Use the email thread about moving from proto2 to proto3 to answer these questions.
(a) Which syntax is there a commitment to continue supporting?
(b) Which three languages are named as supporting both proto2 and proto3?
(c) What error message appears when protoc (v3) is run with the syntax="proto3" tag?

**Excerpt provided**

Content starts

On Friday, 16 January 2015 01:21:04 UTC+5:30, Feng Xiao wrote:


On Tue Jan 13 2015 at 3:17:26 PM Arjun Satish <arjun....@gmail.com> wrote:
Since this feature is never going to be exposed, what advice do you have for people who are using this feature and want to migrate to v3? Also, what can we do as users to skip encoding certain fields with the new library?
We are aware of the migration difficulties from v2 to v3 due to removed features. As such we do not encourage existing users to migrate and commit to continue the support for proto2 syntax.

You could have both proto2 and proto3 syntax files in your project and they are allowed to import each other despite the syntax differences.
 

Thanks,

On Tue, Jan 13, 2015 at 3:10 PM, Feng Xiao <xiao...@google.com> wrote:


On Tue, Jan 13, 2015 at 3:05 PM, Arjun Satish <arjun....@gmail.com> wrote:
Feng,

What do you mean when you say "In C++/Java/Python where we support both proto2 and proto3, default values will continue to exist"?
What I meant is that you can still find its traces in the implementation but the feature itself is not exposed publicly in proto3 (i.e., we are still using it under-the-hood).
 
When I run protoc (v3) with the syntax="proto3" tag, it shows an error "Explicit default values are not allowed in proto3." and exits (no code is generated). This does not let me use other proto 3 features if my proto definition file contain default values.

Thanks for your timely responses! Highly appreciate it!




On Tue, Jan 13, 2015 at 10:35 AM, Feng Xiao <xiao...@google.com> wrote:


On Mon, Jan 12, 2015 at 10:40 PM, Arjun Satish <arjun....@gmail.com> wrote:
Would it be possible to re-introduce this feature in a subsequent release? It seems like you are still using it under-the-hood.

Content ends

**Input data**
Content starts

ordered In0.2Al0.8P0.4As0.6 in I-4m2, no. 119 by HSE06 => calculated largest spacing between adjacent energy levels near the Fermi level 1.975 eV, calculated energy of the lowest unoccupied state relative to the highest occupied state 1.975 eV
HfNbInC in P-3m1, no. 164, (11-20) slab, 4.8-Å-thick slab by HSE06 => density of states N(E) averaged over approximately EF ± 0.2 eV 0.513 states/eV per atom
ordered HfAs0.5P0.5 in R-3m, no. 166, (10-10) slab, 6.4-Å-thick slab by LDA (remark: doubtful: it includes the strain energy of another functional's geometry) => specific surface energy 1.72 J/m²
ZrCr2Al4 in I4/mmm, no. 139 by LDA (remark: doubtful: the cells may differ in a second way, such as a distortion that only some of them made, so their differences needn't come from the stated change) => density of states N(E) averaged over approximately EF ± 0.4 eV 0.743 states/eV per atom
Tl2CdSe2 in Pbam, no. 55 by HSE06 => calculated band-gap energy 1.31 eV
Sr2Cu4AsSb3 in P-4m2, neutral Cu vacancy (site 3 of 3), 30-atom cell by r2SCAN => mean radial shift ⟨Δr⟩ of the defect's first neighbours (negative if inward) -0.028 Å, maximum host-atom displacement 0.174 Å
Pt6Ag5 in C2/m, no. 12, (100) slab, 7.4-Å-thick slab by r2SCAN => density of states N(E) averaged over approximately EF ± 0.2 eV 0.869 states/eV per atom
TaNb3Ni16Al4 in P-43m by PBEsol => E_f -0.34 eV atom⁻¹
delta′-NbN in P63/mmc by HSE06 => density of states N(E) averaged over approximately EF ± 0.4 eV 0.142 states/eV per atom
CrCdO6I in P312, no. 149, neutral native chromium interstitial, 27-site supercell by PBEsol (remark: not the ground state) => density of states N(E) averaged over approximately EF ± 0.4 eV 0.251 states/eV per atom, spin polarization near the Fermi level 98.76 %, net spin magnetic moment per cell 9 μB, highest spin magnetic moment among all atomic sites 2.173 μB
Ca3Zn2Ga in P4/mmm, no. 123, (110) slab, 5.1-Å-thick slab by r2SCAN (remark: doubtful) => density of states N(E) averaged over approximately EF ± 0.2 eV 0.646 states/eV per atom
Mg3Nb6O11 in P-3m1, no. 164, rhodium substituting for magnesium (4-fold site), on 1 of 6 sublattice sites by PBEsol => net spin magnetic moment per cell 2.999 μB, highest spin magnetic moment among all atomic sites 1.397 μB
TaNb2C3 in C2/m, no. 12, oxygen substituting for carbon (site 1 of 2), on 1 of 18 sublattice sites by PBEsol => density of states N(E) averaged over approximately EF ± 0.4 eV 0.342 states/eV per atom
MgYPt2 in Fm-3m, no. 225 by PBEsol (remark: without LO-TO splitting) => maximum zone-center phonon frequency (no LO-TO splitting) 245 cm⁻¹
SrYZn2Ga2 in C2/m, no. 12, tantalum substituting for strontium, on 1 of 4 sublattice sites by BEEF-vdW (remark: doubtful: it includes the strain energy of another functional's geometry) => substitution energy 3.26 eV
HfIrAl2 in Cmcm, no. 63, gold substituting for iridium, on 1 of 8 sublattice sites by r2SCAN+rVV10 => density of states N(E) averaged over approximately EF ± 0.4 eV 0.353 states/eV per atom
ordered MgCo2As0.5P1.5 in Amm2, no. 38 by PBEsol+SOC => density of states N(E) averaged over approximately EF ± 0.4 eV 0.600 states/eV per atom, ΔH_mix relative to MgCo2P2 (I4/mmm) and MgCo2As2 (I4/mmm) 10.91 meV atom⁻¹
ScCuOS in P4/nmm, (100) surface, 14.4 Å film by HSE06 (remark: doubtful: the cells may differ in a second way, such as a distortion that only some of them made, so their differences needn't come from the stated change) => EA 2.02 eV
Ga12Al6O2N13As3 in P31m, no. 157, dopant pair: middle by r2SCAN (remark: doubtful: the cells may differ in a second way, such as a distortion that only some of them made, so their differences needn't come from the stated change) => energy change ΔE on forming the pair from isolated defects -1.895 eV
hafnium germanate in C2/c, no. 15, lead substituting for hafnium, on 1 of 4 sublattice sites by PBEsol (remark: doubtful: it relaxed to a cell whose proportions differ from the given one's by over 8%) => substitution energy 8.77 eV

Content ends

**Answer to this problem**
(a) The proto2 syntax.
(b) C++, Java and Python.
(c) "Explicit default values are not allowed in proto3."